▶ **Task description**
With the line containing "H -2.186 -2.192 1.914" as the start and the line containing "Relaxed surfaces of Ag2CdSiTe2S2 (C2)" as the end, transcribe that span of the entries below exactly, including both.

Collected data entries
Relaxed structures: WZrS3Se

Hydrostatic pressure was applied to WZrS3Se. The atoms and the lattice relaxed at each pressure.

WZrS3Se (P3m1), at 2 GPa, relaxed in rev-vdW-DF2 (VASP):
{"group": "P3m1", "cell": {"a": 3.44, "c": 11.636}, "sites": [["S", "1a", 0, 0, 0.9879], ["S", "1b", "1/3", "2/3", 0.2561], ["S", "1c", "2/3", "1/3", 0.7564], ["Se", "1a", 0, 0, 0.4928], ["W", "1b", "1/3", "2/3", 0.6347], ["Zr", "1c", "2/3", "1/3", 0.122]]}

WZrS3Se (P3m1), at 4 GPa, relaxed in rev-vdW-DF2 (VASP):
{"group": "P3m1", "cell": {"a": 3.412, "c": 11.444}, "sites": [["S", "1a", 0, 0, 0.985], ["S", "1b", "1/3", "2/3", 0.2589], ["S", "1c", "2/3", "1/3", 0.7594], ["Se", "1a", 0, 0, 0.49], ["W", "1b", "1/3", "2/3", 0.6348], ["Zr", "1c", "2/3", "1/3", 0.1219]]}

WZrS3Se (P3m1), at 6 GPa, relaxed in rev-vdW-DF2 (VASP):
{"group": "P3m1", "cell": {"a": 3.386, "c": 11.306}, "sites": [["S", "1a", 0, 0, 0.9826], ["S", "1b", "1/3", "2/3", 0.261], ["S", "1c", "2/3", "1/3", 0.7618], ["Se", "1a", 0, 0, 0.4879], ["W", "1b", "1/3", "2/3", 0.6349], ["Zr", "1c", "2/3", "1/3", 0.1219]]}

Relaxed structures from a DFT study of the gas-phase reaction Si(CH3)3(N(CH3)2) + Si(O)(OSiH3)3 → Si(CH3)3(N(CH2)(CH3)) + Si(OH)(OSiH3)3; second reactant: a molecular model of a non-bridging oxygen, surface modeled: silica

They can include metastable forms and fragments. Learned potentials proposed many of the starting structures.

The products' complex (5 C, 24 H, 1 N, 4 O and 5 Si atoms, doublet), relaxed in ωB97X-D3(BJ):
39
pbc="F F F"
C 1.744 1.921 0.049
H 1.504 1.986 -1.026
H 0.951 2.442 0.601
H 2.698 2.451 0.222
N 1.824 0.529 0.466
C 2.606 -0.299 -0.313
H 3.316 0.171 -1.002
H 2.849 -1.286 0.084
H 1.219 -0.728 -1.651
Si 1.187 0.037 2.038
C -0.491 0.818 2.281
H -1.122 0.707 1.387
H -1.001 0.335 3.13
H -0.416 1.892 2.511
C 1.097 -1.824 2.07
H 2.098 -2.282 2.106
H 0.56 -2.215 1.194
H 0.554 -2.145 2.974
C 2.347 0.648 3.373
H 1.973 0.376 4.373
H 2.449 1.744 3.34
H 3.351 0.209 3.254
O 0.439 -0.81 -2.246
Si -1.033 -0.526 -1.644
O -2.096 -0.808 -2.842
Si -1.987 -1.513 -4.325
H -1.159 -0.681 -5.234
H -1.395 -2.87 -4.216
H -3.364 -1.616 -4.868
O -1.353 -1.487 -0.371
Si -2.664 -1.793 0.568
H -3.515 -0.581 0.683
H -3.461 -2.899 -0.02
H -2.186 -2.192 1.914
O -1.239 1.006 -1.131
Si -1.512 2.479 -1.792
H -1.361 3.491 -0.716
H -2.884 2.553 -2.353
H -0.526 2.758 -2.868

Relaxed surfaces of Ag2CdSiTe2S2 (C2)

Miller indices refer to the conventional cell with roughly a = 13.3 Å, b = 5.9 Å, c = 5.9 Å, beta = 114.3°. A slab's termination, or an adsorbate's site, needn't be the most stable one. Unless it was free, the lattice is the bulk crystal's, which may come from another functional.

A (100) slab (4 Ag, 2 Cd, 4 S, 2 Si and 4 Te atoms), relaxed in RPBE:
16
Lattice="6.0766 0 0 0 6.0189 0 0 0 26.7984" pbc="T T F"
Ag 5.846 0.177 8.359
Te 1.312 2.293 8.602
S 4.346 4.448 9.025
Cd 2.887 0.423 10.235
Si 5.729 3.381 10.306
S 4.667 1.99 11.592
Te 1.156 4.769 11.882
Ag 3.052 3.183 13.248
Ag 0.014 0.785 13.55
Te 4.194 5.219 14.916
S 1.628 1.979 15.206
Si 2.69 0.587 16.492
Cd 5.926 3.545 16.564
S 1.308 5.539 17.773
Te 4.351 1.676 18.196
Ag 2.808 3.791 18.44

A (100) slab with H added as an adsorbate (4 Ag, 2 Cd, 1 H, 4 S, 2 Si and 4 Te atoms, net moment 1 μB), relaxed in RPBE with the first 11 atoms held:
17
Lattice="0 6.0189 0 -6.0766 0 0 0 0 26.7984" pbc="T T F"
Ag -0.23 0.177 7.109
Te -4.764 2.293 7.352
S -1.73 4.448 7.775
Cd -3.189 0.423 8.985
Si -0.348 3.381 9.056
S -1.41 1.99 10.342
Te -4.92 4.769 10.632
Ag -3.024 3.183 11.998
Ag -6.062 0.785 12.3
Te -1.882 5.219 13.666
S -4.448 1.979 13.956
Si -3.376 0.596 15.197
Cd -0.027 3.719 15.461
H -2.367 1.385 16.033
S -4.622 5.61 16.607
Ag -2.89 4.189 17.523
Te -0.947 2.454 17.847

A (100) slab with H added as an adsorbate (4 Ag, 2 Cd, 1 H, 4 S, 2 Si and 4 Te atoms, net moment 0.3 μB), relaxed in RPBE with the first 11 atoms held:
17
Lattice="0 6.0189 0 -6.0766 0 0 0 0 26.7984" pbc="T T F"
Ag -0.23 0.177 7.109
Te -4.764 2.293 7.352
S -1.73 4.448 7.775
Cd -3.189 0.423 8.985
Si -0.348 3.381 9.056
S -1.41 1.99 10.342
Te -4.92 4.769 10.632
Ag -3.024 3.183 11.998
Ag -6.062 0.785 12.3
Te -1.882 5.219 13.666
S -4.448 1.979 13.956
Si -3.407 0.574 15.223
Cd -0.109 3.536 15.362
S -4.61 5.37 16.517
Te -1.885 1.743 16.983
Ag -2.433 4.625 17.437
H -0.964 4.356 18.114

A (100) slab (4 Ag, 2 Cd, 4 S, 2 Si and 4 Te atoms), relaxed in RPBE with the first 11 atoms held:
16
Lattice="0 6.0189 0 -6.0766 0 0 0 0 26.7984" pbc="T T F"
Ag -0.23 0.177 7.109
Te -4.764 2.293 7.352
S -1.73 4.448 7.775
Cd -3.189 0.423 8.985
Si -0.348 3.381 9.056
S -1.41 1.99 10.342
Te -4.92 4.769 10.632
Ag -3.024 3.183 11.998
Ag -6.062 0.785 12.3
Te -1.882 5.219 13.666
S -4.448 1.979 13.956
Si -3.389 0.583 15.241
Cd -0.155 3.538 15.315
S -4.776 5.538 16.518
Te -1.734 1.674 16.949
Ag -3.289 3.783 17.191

▶ **Solution for this exercise**
H -2.186 -2.192 1.914
O -1.239 1.006 -1.131
Si -1.512 2.479 -1.792
H -1.361 3.491 -0.716
H -2.884 2.553 -2.353
H -0.526 2.758 -2.868

Relaxed surfaces of Ag2CdSiTe2S2 (C2)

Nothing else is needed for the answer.